Democrats would have to take significant legislative steps right now to lower unemployment (let alone to keep it from growing). But there's no easy way for them to do that, so instead, with a double-dip recession threatening, they're taking an incremental route.

"President Obama will continue to press Congress to extend unemployment benefits and pass commonsense measures to strengthen our economic recovery - like extending unemployment insurance and COBRA, supporting our clean energy economy, providing aid to state and local governments, and saving the jobs of thousands of teachers," reads a statement from Obama's top economic adviser Larry Summer's today.

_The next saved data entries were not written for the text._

Within RPBE on rescaled r²SCAN geometries, the V_Ni–S complex in cubic NiAl (Pm-3m, cubic) (S adjacent to 8 Al and 6 Ni) (remark: not checked against measurements) is found to have a binding energy of interstitial S to the vacancy (positive if they attract, without zero-point energy) of 2.39 eV and a binding energy of interstitial S to the vacancy (positive if they attract, with zero-point energy from r2SCAN) of 2.43 eV. Within HSE06 hybrid DFT, a missing oxygen atom near the interface of o-Hf0.5Zr0.5O2(100) on a-SiO2 (3.0 Å into orthorhombic Hf0.5Zr0.5O2 from interface 2, site bonded to 2 Hf + 1 Zr) (remark: one site in one model) is found to have a net spin moment (charge state +2) of 0.00 μB and a shortest distance across the vacancy, Hf-Zr (charge state +2) of 4.06 Å. Within optB88-vdW//rev-vdW-DF2, the CH3C(CH2)CHC(CH2)CH2 + O → CH3C(CH)CHC(CH2)CH2 + OH reaction with all species adsorbed on Ru(10-15) (remark: the same calculation in rev-vdW-DF2 missed its lab check) is found to have an activation barrier from the separately adsorbed reactants of 2.17 eV. Within harmonic transition-state theory on rev-vdW-DF2, AlI3* → AlI2* + I* on Al/Rh-terminated RhAl(110) (remark: this method missed its lab check on barriers; a pose with a barely broken bond is lower; it probably has a faster way to split; no saddle, as the path falls straight to the products) is found to have a log10 of the backward rate constant in s⁻¹ (300 °C, per site at unit coverages) of 10.3. the gas-phase dissociation GeCl3(dmp)⁺ → GeCl3⁺ + dmp (dmp: 3-dimethylaminopropyl) was studied in ωB97M-V//ωB97X-D3(BJ) (remark: not checked against measurements), where its dissociation energy at 0 K equals 4.05 eV. P on O's site in HfZrO4 (P-1) (an ordered alloy, on the 2i site with 1 Hf + 2 Zr + 1 O neighbours at a mean 2.20 Å) was studied in HSE06 hybrid DFT (remark: a further charge may be stable; not checked against measurements), where its highest stable charge equals 5 e and its lowest stable charge equals -1 e. Within DFT (PBEsol), wurtzite Al0.75Sc0.25N:Ca (6.25% of cation sites) with compensating N vacancies (2.08% of N sites) (σ = 0, Al33Sc12Ca3N47 SQS (one configuration), homogeneous P reversal, wurtzite → h-BN-like → inverted wurtzite) (remark: the same calculation in r2SCAN+rVV10 missed its lab check; real films switch at far lower fields) is found to have an intrinsic coercive field from the path's steepest slope (forward) of 11.9 MV/cm and an intrinsic coercive field from the path's steepest slope (backward) of 8.8 MV/cm. the SiF3I* → SiF2I* + F* step on ruthenium/silicon-terminated CsCl-type RuSi(110) was studied in optB88-vdW//rev-vdW-DF2 (remark: not checked against measurements), where its reaction energy (each species adsorbed separately) equals -0.85 eV. gaseous Ni(acac)2 (acac: acetylacetonato) was studied in r²SCAN-D4//PBE0-D3(BJ) (remark: a ground state's spin is unsure; the program warned about an electronic state), where its energy of the triplet relative to the singlet equals 22.3 kJ/mol. the aqueous cleavage of the Si-N bond of Si(OH)3-N(SiH3)2 (a cluster model of silicon nitride) by water (helped by H2PO4⁻) (3 further explicit waters, etchant at 1 mol/L, associative path) was studied in LC-ωPBE-D3(BJ)/SMD//B3LYP-D4 (remark: this method missed its lab check; ωB97M-V's Si-N barriers are far below those from measured etch rates), where its Gibbs energy barrier at 25 °C (largest rise from the reactants or any minimum reached first) equals 81.2 kJ/mol and its log10 of the Eyring rate per bond in s⁻¹ (25 °C, 1 mol/L of etchant) equals -1.4. An O atom (bonded to 1 In and 2 Ga; 3.40 Å from the defect) at an O vacancy (charge +2; the missing O was bonded to 2 Ga and 1 Zn; nearest metals Ga at 2.5 Å, Ga at 2.9 Å, Zn at 3.0 Å, Ga at 3.6 Å and In at 3.8 Å) in low-density amorphous structure of InGaZnO4 at 4.75 grams per cubic centimetre was studied in LAK on r²SCAN geometries (remark: such values missed their lab check; a learned potential made the glass), where its quadrupole coupling C_Q of ¹⁷O equals 3.89 MHz. An Al substitutional on Si in zircon-type HfSiO4 was studied in HSE06 hybrid DFT (remark: a further charge may be stable; not checked against measurements), where its highest stable charge equals 0.00 e and its lowest stable charge equals -1 e. P at the Σ7 (321)[-111] symmetric tilt grain boundary in bcc W (interstitial, 1.06 solute atoms per nm²) was studied in PBEsol + SOC + Landauer transport (remark: the same calculation in r2SCAN missed its lab check on pure metals' clean boundaries; may not be converged), where its specific resistance added to the clean boundary's equals 0.12 fΩ m², its specific resistance equals 1.40 fΩ m², its mean electron reflection probability equals 52.1 % and its Landauer conductance per area equals 0.3722 ×10¹⁵ S/m². An F atom (in C5HF6O2; bonded to C; F-C 1.33 Å; one of 3 alike) of reacted hexafluoroacetylacetone (enol) (split into C5HF6O2 (on Ga and O) and H (on O)) on bare (010) β-Ga2O3 (adsorption density 0.73 nm⁻²) was studied in r²SCAN on r²SCAN+rVV10 geometries (remark: the surface is metastable, as it has a lower form; other products may be lower), where its Bader charge of F (ground state) equals -0.66 e, its Bader charge of F (with the core hole, counting its charge) equals 0.07 e, its adsorbate's gain of Bader electrons with the core hole (which overstates the charge transfer) equals 0.18 and its range of the initial-state F 1s shifts over the like atoms (highest less lowest) equals 0.29 eV. charge-compensated La-doped tetragonal Hf0.5Zr0.5O2 (P42/nmc) with La on 6.25% of cation sites and vacancies on 1.56% of O sites (ε_xx = ε_yy = -3% referred to the polar phase's (111) plane, this phase's own lowest-energy orientation, one SQS realization, Hf15Zr15La2O63) was studied in r²SCAN+rVV10 (remark: not checked against measurements; the tetragonal cell is distorted, and is tetragonal only on average), where its shortest edge of the pseudocubic cell equals 5.134 Å, its middle edge of the pseudocubic cell equals 5.142 Å and its longest edge of the pseudocubic cell equals 5.327 Å. Within ωB97X-D3(BJ), gaseous TaCl4(NHMe)⁻ (doublet, anion of: tetrachloro(methylamido)tantalum) is found to have a largest Cl-Ta-N angle of 114 degrees. Within PBEsol on rescaled r²SCAN geometries, the V_Pd–O complex in hexagonal Pd2Si (P-62m, hexagonal) (symmetry-distinct Pd site of lowest energy, O–Si coordination number 2, vacancy creation included, O2 gas and elemental Pd as reservoirs) (remark: not checked against measurements; the whole cell distorts, so it may depend much on the cell's size) is found to have a solution energy (without zero-point energy) of 0.45 eV and a solution energy (with zero-point energy from r2SCAN) of 0.48 eV. HCl adsorbed on the hydroxylated monoclinic ZrO2 (-111) surface (4.5 bridging OH/nm²) (coverage 0.75 per nm², reacted: split into Cl (on Zr) and H (on O), 1 Cl-H bond opened) was studied in r²SCAN+rVV10 (remark: not checked against measurements), where its reactive adsorption energy from the gas (negative if exothermic) equals -1.82 eV. Within r2SCAN meta-GGA, an O atom (bonded to 3 In and 1 Zn; 3.56 Å from the defect) at interstitial H (charge -1; as a hydroxyl; nearest metals In at 2.6 Å, In at 2.7 Å, In at 2.7 Å, Zn at 2.8 Å and Ga at 2.9 Å) in amorphous indium gallium zinc oxide with an atomic ratio of In:Ga:Zn = 5:1:6 (remark: such values missed their lab check; a learned potential made the glass; metals trap two of the electrons, and in HSE06 such forms are almost never as stable as charge +1; includes a lasting rearrangement of the glass) is found to have a quadrupole coupling C_Q of ¹⁷O of 1.73 MHz and a field-gradient asymmetry η of 0.38. Within ωB97M-V//r²SCAN+rVV10, the reaction PH3(g) + CH3* → PH2* + CH4(g) (exchange with a surface group; the molecule's H atom bonds to the surface group's C atom, and the rest of the molecule stays on the surface) at a surface Al atom on otherwise uncovered (110) surface of AlAs (neighbouring As site occupied by H, cell area 1.36 nm²) (remark: not checked against measurements) is found to have an activation barrier (from the adsorbed state) of 1.31 eV, a transition-state energy (relative to the separated reactants) of 0.23 eV and a reverse barrier (from the adsorbed products) of 1.10 eV. hexagonal BaPt (P63/mmc, hexagonal) (r²SCAN geometry) was studied in LAK + Boltzmann transport with a constant mean free path (remark: the same calculation in r2SCAN missed its lab check; a component's sign depends on the scattering that is assumed), where its ordinary weak-field Hall coefficient at 295 K (negative if electron-like) (field along a) equals -3.32 ×10⁻¹⁰ m³/C, its ordinary weak-field Hall coefficient at 295 K (negative if electron-like) (field along c) equals 10.9 ×10⁻¹⁰ m³/C and its ordinary weak-field Hall coefficient at 295 K (negative if electron-like) (averaged over directions) equals 1.41 ×10⁻¹⁰ m³/C. The reaction Hf* + H(Me2amd)(g) → Hf(Me2amd)* + H* (on O) (Me2amd = N,N'-dimethylacetamidinate) at a top Hf atom (originally bonded to 6 O) on clean (-111)-oriented slab of monoclinic HfO2 (surface unit cell of 1.31 nm²) was studied in rev-vdW-DF2//r²SCAN+rVV10 (remark: not checked against measurements), where its reaction energy of the ligand's uptake equals -1.94 eV. a 6-atom Sn cluster on Si(111), with one H on each top Si atom (lowest form found, unreacted with the surface) was studied in rev-vdW-DF2 (remark: the same calculation in r2SCAN+rVV10 missed its lab check), where its binding energy per atom against isolated adatoms (positive if bound) equals 1.95 eV. CH4 adsorbed on the clean Ti(0001) surface (molecular adsorbate, areal density 0.84 nm⁻²) was studied in vdW-DF2 (remark: the same calculation in r2SCAN+rVV10 missed its lab check; the program warned about an electronic state), where its adsorption energy (negative if bound) equals -0.10 eV.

Calculated properties

a-Ge–W–Hf–O (18.3 at.% Ge, 6.8 at.% W, 5.9 at.% Hf and 68.9 at.% O) by r2SCAN (remark: a learned potential made the glass) => zero-frequency dielectric constant 7.64
a-Hf–Mg–Al–O–N (30.4 at.% Hf, 7.8 at.% Mg, 2.9 at.% Al, 30.6 at.% O and 28.3 at.% N) by r²SCAN+rVV10 (remark: a learned potential made the glass) => volumetric mass density 8.623 g/cm³, Young's modulus 163 GPa, average coordination number of the cations 5.49, mean nearest-neighbour bond distance 2.111 Å, ΔE_f -2.57 eV/atom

We ran MACE-MPA-0 (machine-learned potential) on HfTi3Zn2 (space group P-3m1) and found that its bulk modulus is 114 GPa.
We ran DFT (r2SCAN) on tetragonal MgCs₂I₄ (space group #139) and found that its electron effective mass is 0.47 electron masses.
We ran DFT (r2SCAN) on rhombohedral silver tantalate (AgTaO₃) (space group #167) and found that its calculated band gap is 2.28 eV.
We ran MS2 on PbSn3Se4 (space group Cmmm) (remark: doubtful: it includes the strain energy of another functional's geometry) and found that its formation energy is -0.43 eV per atom.
When triclinic SnGe₂Si₂C (space group #1) is calculated with PET-OMAD-S (machine-learned potential), the transverse speed of sound in a polycrystal is 3.193 km/s and the elastic Debye temperature is 396.6 K.
We ran DFT (r2SCAN) on BaZn (space group P4/mmm) and found that its formation energy is -0.16 eV per atom.
When orthorhombic AlCd₂PN₄ (space group #31) is calculated with DFT (PBEsol), the bulk modulus is 170 GPa.
We ran DFT (r2SCAN) on cubic Al₂NiMo (space group #225) ((001) biaxial strain, ε = +2%) and found that its lowest optical phonon at the zone centre (negative if imaginary) is 175.2 cm⁻¹.
When trigonal Ti₂HfSiC₄ (space group #156) is calculated with PET-OMat-S+D3(BJ) (machine-learned potential), the lowest optical phonon at the zone centre (negative if imaginary) is 67.96 cm⁻¹.
When orthorhombic Cu₂SiS₃ (space group #36) ((001) biaxial strain, ε = -2%) is calculated with DFT (r2SCAN), the energy relative to the unstrained cell is 8.061 meV/atom and the mean in-plane stress, positive in tension is -3.776 GPa.
When tetragonal CoHfGe₂ (space group #129) ((110) biaxial strain, ε = +3%) is calculated with r2SCAN+rVV10, the density of states within about 0.2 eV of the Fermi level is 0.436 states/eV per atom, the energy relative to the unstrained cell is 25.73 meV/atom and the mean in-plane stress, positive in tension is 8.380 GPa.
When rhombohedral GaNiSb (space group #166) is calculated with DFT (r2SCAN), the formation energy is -0.19 eV per atom.
When CuGe4SSe4 (space group R3m) is calculated with PET-OMat-S (machine-learned potential) (remark: without LO-TO splitting), the highest zone-center phonon is 320 cm⁻¹.
When rhombohedral PbInTe (space group #166) is calculated with LAK, the density of states within about 0.2 eV of the Fermi level is 0.149 states/eV per atom.
We ran DFT (PBEsol) on trigonal potassium hexafluororuthenate(V) (KRuF₆) (space group #149) and found that its calculated band gap is 1.26 eV.
We ran PET-OMAD-S (machine-learned potential) on RbTaF3 (space group Pm-3m) (-2.25% biaxial strain in the (001) plane, other dimensions held) (remark: without LO-TO splitting) and found that its highest zone-center phonon is 526 cm⁻¹.
We ran DFT (r2SCAN) on tetragonal Rh₂RuTi (space group #123) and found that its volume is 14.0 Å³ per atom.
We ran OFR2 on chalcopyrite cadmium germanium diphosphide and found that its volume is 22.3 Å³ per atom. In experiments on it, the volume is 22.15 Å³/atom (diffraction).
We ran optB88-vdW on hexagonal Al₂In₃Hf₃ (space group #189) and found that its density of states within about 0.2 eV of the Fermi level is 0.494 states/eV per atom.
We ran SevenNet-l3i5 (machine-learned potential) on KSrPdAg (space group Amm2) and found that its bulk modulus is 24 GPa.
When tetragonal Zn₂YGe (space group #123) ((001) biaxial strain, ε = +2.4%) is calculated with SCAN+rVV10, the density of states within about 0.2 eV of the Fermi level is 0.273 states/eV per atom, the mean Fermi velocity is 9.554 10⁵ m/s, the energy relative to the unstrained cell is 11.08 meV/atom and the mean in-plane stress, positive in tension is 4.194 GPa.
When rhombohedral SnGeBi₂Te₅ (space group #160) (uniaxially strained by +1.6% along [1-100]) is calculated with rVV10, the volume is 34.9 Å³ per atom.
We ran HSE06+D3(BJ) on trigonal TiHf₂Te₆ (space group #164) and found that its bulk modulus is 38 GPa.
When rhombohedral B₃AlAsSb₃ (space group #160) is calculated with vdW-DF-cx (remark: doubtful: it includes the strain energy of another functional's geometry), the formation energy is 0.37 eV per atom.
We ran DFT (LDA) on monoclinic NbZr₅ (space group #12) and found that its density of states within about 0.2 eV of the Fermi level is 1.470 states/eV per atom.
We ran DFT (LDA) on tetragonal ZnLiRbS₂ (space group #119) and found that its volume is 19.9 Å³ per atom.
When stannite SnCdAg₂Se₄ is calculated with DFT (r2SCAN), the calculated band gap is 0.17 eV.
We ran DFT (r2SCAN) on tetragonal PtNb₂Zr (space group #131) and found that its density is 10.80 g/cm³, its mean distance to the nearest neighbour is 2.690 Å, its lattice constant a is 5.243 Å, its lattice constant c is 5.281 Å and its mean distance from the Zr site to its 14 nearest neighbours is 3.056 Å.
We ran hybrid DFT (HSE06) on orthorhombic Bi₄Se₃O₄ (space group #38) ((010) biaxial strain, ε = -2.4%) and found that its calculated smallest direct gap is 1.797 eV, its energy relative to the unstrained cell is 8.848 meV/atom and its mean in-plane stress, positive in tension is -3.091 GPa.
We ran DFT (PBEsol) on orthorhombic AuTiZr (space group #74) and found that its longitudinal speed of sound in a polycrystal is 4.677 km/s, its transverse speed of sound in a polycrystal is 2.397 km/s and its elastic Debye temperature is 303.2 K.
When rhombohedral LaAuO₂ (space group #166) is calculated with DFT (PBEsol), the static dielectric constant is 13.3.
We ran PET-OMAD-S (machine-learned potential) on rhombohedral CdPb₄STe₄ (space group #166) (+1.6% (0001) biaxial strain, out-of-plane dimension fixed) (remark: without LO-TO splitting) and found that its highest zone-center phonon is 170 cm⁻¹.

Within r²SCAN+rVV10 shifted to the HSE06 gap, C11H11N3O7 (space group P-1) is found to have a refractive index n at 49° from [100] (λ = 589 nm) of 1.49, a refractive index n at 43° from [100] (λ = 589 nm) of 1.80 and a n(589 nm) at 38° from the b axis of 1.87.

Contrast that with the assessment of Obama's chief political adviser, David Axelrod, who this weekend shrugged off the idea that we'll be seeing much, if any, job-growth legislation this year.

"Well, I think it's true that there's not a great -- there's not a great desire [on Capitol Hill], even though there's some argument for additional spending, in the short-run, to continue to generate economic activity," Axelrod sighed. "There's not a great appetite for it."

I think this all comes back to Democrats surrendering on the economic argument since, really, day one of the Obama presidency.

Now, some of this happened out of necessity -- until Al Franken and Arlen Specter joined the Democratic conference, literally everything they wanted to do was subject to filibusters. But from the outset, Democrats confronted a Republican Party that argued for tax cuts and pure, Schumpeter-style creative destruction of failing industries with... well, with what? The stimulus was a mish-mash of spending plans that sounded good and tax cuts that Republicans asked for them didn't vote for. The jobs bills were shrunk to get Republican votes, then they didn't. Democrats believed that deficit spending was the way to dig out of the recession but they apologized for it, and tried to cover it up. You had the president talking to Christina Romer about spending multipliers, then heading on to TV to say the government needed to tighten belts just like American families did.

Was it ever possible for Democrats to win this argument? No, their policies weren't going to work the way they promised, they knew it, and they picked the easy road of bashing Republicans over the hard road of trying to explain why short-term deficit spending and tax hikes down the road worked where tax cuts didn't.